After shooting 10 rolls worth of pictures, I discovered that it's not that practical to have all those plastic sheets with negatives lounging around. I wanted to scan some negatives again and had to fight myself through a jungle of images to find out which group they were in. And it's always the one you check last...
Finding a solution wasn’t the easiest thing though. I’m a bit of a perfectionist and when I have a picture in my head of how I want it, I’m like a pitbull dog, I won’t let go ’til I get that picture (always hilarious when people like that dive into the adventure that is Lomography…)
The biggest issue for me was making my archive independent from technology. I didn’t want to hassle myself with a PC using online databases, spreadsheets, etc. I just used some old-fashioned pen and paper combination to make it all come together.
Keeping my archive in a Moleskine was the obvious choice. I’ve been a huge fan of the blank books for the past 7 years and you can always find me making notes and doodles in them or scribling crochet patterns.
One of the Moleskins (the soft cover ones) has a black cardboard cover.

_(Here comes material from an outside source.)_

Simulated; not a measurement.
{"formula": "MnInSn2S5", "space_group": "P2_1", "property": "refractive index and optical absorption", "method": {"name": "r²SCAN+rVV10 by independent particles, moved to HSE06's gap, without excitons, local fields, phonons or spin–orbit coupling", "program": "dft", "known_error": "We have no test on magnets, and in our tests on 54 other crystals with direct gaps over 1.2 eV, it missed the refractive index measured below the gap by 3% on average."}, "notes": ["In a magnet one shift for all transitions is crude, and those within an ion's own shell, which colour many such crystals, are missing.", "HSE06 can hold up moments and open a false gap in a compound that is really a metal, as many with one d electron or a mixed valence are.", "The onsets share the error of HSE06's gap. In our tests on 44 magnetic insulators of 3d metals, HSE06 missed the measured gap, mostly an edge of absorption, by 0.7 eV on average, and was usually too wide.", "The remaining notes are on the crystal's structure and ground state.", "Without a U, the gap in r²SCAN+rVV10 of a compound with moments on an open d shell can be several times too narrow.", "r²SCAN+rVV10 can choose the wrong magnetic order, or give one to a crystal that really has none."], "caution": "Some of these results are doubtful; see the notes after them.", "structure": {"cell": {"a": 3.763, "b": 13.589, "c": 8.516, "beta": 96.21}, "sites": [["Mn", "2a", 0.201, 0, 0.3165], ["In", "2a", 0.3214, 0.3311, 0.8965], ["Sn", "2a", 0.0934, 0.668, 0.8284], ["Sn", "2a", 0.1866, 0.5224, 0.3141], ["S", "2a", 0.1755, 0.6956, 0.1278], ["S", "2a", 0.1793, 0.9589, 0.0509], ["S", "2a", 0.2733, 0.1103, 0.5274], ["S", "2a", 0.2946, 0.4037, 0.6096], ["S", "2a", 0.4183, 0.2895, 0.2078]], "relaxed_in": "r²SCAN+rVV10", "starting_structure": "a calculated one from the Alexandria database"}, "values": {"refractive_index_at_long_wavelengths": 3.15, "electronic_permittivity": 9.92, "refractive_index_at_589_nm": 3.21, "refractive_index_at_589_nm_by_polarisation": {"at 17° from c": 3.15, "at 11° from a": 3.23, "along b": 3.26}, "birefringence_at_long_wavelengths": 0.222, "birefringence_at_589_nm": 0.11, "abbe_number": null, "onset_of_direct_absorption_at_1_per_μm_eV": 0.83, "onset_above_band_gap_eV": 0.26, "onset_of_direct_absorption_at_10_per_μm_eV": 1.36, "direct_absorption_at_589_nm_per_μm": 7.6, "efficiency_of_an_ideal_solar_cell_0.5_μm_thick_by_direct_absorption_percent": 15.4}, "ground_state": {"method": "r²SCAN+rVV10", "program": "dft", "energy_above_hull_meV_per_atom": 111, "magnetic_order": "antiferromagnetic"}, "notes_on_the_results": {"notes": ["Every transition is moved up by 0.23 eV, which makes the least direct gap 0.66 eV, as in HSE06. The band gap in HSE06 is 0.58 eV, and without phonons nothing is absorbed between the two.", "The transition across r²SCAN+rVV10's least direct gap is weak: its Kane energy 2|p|²/m is 0.03 eV, as a mean over polarisations. The first transition at that point whose mean Kane energy is 1 eV or more lies 2.30 eV higher.", "Some polarisation reaches 1 per μm at 0.81 eV, and at 0.97 eV all of them do, a spread of 0.16 eV. The first polarisation lies along b and the last at 15° from c, 90° apart.", "Up to 8 eV, the mean ε₂, smoothed by 0.1 eV, has peaks of 4.5 at 1.4 eV and 10 at 4.7 eV.", "Light of 589 nm lies above the direct gap, so the index there is the real part of a complex one, which we haven't tested and which can change fast with the wavelength. The mean index rises by 0.3778 from 656 to 486 nm, for an Abbe number of 5.9, which doesn't count, since the crystal absorbs at or near those wavelengths.", "Sunlight (AM1.5G) offers 63.4 mA/cm² above the band gap of 0.58 eV, of which a film 500 nm thick on a mirror, with no reflection at its front, absorbs 54.6 by direct transitions. With only the radiative loss of a perfect absorber with that gap, a film's efficiency would be 15.4%.", "The remaining notes are on the crystal's structure and ground state.", "The crystal's relaxation began in space group Cmc2_1 with 18 atoms in the primitive cell, and didn't keep that symmetry.", "Against the structure on which the magnetic orders were first compared, the lowest one's relaxation strains the crystal by up to 6.0% and shifts atoms by up to 0.90 Å."]}, "run_times": {"this_property": ["HSE06 single point with band energies, 2 runs (36 atoms, 8 k-points, bands at 6 k-points, spin-polarised): 2.0 to 2.2 min each on 32 vCPUs (AMD EPYC).", "PBEsol+U single point, 2 runs (36 atoms, 4 k-points, spin-polarised): 16 to 25 s each on 4 vCPUs (AMD EPYC).", "PBEsol+U search for the lowest filling of the orbitals (36 atoms, 4 k-points, spin-polarised, light settings): 28 s on 4 vCPUs (AMD EPYC).", "r²SCAN+rVV10 single point with independent-particle optics (36 atoms, 120 k-points, 60-point k-mesh for the optics, 350 bands, k·p interpolation between the k-points, spin-polarised): 6.5 min on 16 vCPUs (AMD EPYC).", "r²SCAN+rVV10 single point with independent-particle optics (36 atoms, 120 k-points, 1 k-point for the optics, 65 empty bands, spin-polarised): 8.9 min on 16 vCPUs (AMD EPYC).", "Together these used 6.4 vCPU-hours."]}}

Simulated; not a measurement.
{"formula": "SrCo(SO4)2", "space_group": "R-3", "property": "orbital make-up of the electronic states", "method": {"name": "r²SCAN+U (U = 2.3 eV on Co), with Löwdin's projections of the states", "program": "our DFT code", "known_error": "In our tests on eleven compounds of Cr to Ni, VASP's U, which acts on other orbitals than our DFT code's, gave the d states 1 to 9 points more of the valence edge, in one made the lowest empty state another band's, and moved the d states' centre up by up to 0.4 eV and the anion's p down by up to 0.6 in the five where those were compared, while another choice of orbitals often changes a share by 10 to 60% of itself."}, "notes": ["Our DFT code projects the states on free atoms' orbitals, made orthogonal by Löwdin's method, and our own script averages over energy, so counts and shares are approximate.", "A shell's centre is the mean energy of the middle 80% of its filled states, over all its element's atoms, and its marks are the means around their 10% and 90% points. Its count includes its share of the bonds, so a formally empty shell has one too.", "What a shell has below the lowest energy that is counted, as in the 2s bands of N, O and F, is left out, so its count can be short.", "Energies are from the valence-band top, and states are counted down to −12 eV. A shell may have gaps between its marks, so its centre is a mean and needn't be a level. Weight in a distant band can pull a mark far out, and the centre too.", "The U lowers the filled states of the shell that it acts on and raises the empty ones, so these figures depend on its size.", "The shares of the highest filled and the lowest empty state are means over any states that are degenerate with them. Those within 0.3 eV can differ, since a flatter band nearby can outweigh that state.", "The rest of the states lies in shells that aren't named, such as most elements' outer s, or in no orbital, as between the atoms. Most metals' empty p shells aren't projected on, so their neighbours' counts and shares take in part of that weight.", "The empty d shell of Sr is projected on for the shares, and not for the counts.", "The d shell of Sr is wide enough to take in part of the neighbours' states, so its weight in the filled states can be too high.", "The remaining notes are on the crystal's structure and ground state.", "In our tests on oxides, the gap in r²SCAN with a U missed measured ones by 0.5 eV on average, and was about as often too wide as too narrow.", "r²SCAN+U can choose the wrong magnetic order, or give one to a crystal that really has none."], "caution": "The crystal's structure or ground state is in some doubt; see the notes after the results.", "values": {"filled_shells": {"Co 3d": {"electrons_per_atom": 7.2, "centre_eV": -2.16, "lower_mark_eV": -5.0, "upper_mark_eV": -0.2}, "S 3p": {"electrons_per_atom": 1.2, "centre_eV": -6.73, "lower_mark_eV": -7.4, "upper_mark_eV": -4.2}, "O 2p": {"electrons_per_atom": 4.9, "centre_eV": -3.49, "lower_mark_eV": -7.4, "upper_mark_eV": -1.0}}, "shares_within_0.3_eV_of_the_valence_band_top_percent": {"Co 3d": 71, "O 2p": 28, "the rest": 1}, "shares_within_0.3_eV_of_the_conduction_band_bottom_percent": {"Co 3d": 95, "O 2p": 3, "S 3p": 1, "the rest": 1}, "shares_of_the_highest_filled_state_percent": {"Co 3d": 68, "O 2p": 31, "the rest": 1}, "shares_of_the_lowest_empty_state_percent": {"Co 3d": 95, "O 2p": 3, "the rest": 1}, "other_spins_edge_below_the_valence_band_top_eV": 0.22, "other_spins_edge_above_the_conduction_band_bottom_eV": 2.01, "top_and_bottom_have_opposite_spins": false}, "structure": {"cell": {"a": 4.8, "c": 21.202}, "sites": [["Sr", "3a", 0, 0, 0], ["Co", "3b", 0, 0, 0.5], ["S", "6c", 0, 0, 0.247], ["O", "6c", 0, 0, 0.317], ["O", "18f", 0.0037, 0.2957, 0.2258]], "relaxed_in": "r²SCAN+U (U = 2.3 eV on Co)", "starting_structure": "a calculated one from the Alexandria database"}, "ground_state": {"method": "r²SCAN+U", "program": "our DFT code", "energy_above_hull_meV_per_atom": 24, "magnetic_order": "ferromagnetic", "kind_of_order_is_decided_in_this_method": false}, "notes_on_the_results": {"notes": ["The remaining notes are on the crystal's structure and ground state.", "The magnetic order is undecided, since the lowest states are too close to rank with confidence.", "The electrons with a U may settle in several states, and this is the lowest that a search found in this cell."]}, "run_times": {"this_property": ["Our DFT code, r²SCAN+U single point with density of states, 2 runs (12 atoms, 6×6×6 k-mesh, 14×14×14 k-mesh for the density of states, spin-polarised): 45 to 50 s each on 16 vCPUs (AMD EPYC).", "Of these, the runs added for the analysis of the shells (methods run: r²SCAN+U) used 12 vCPU-minutes.", "Of these, the runs added for the analysis of the band edges (methods run: r²SCAN+U) used 13 vCPU-minutes.", "A calculation may also rest on runs that weren't added for it."]}}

I used a white pen to scribble to be artsy and then I stuck a strip of unused negative on it.
On the inside, my contact information can be found. Together with the promise that if someone finds and returns the book to me I’ll shoot a full roll for them with my analogue machines.
So, I have the registration covered, now for the actual system!
I get most of my film on the roll and I cut them myself. Sometimes this means I have long negatives that just don’t fit into a normal negative sheet. I choose to put the developed rolls back into the canisters. (That’s how I roll, so to speak)
A sticker goes on the canister’s lid and I write a number on it that correspondes with the number in my Moleskine.
Finally, I did decide to put another label on the canisters with a small summary. The type of film, the date and what’s on the roll. A more detailed description will go into the Moleskine.
As a little extra, I put little stickers on the canisters that will instantly show me with what camera the roll was shot.
Collecting all the rolls in one place to keep them organized was the last hurdle and with a great little cardboard drawer I found at the local department store, I fixed that! Eventually, I want to cover them in stickers that I get everywhere but for now it’s still all ‘new’.
The top drawer is 35mm canisters, the middle I filled with scanning masks and the bottom drawer will be dedicated to my 120 rolls.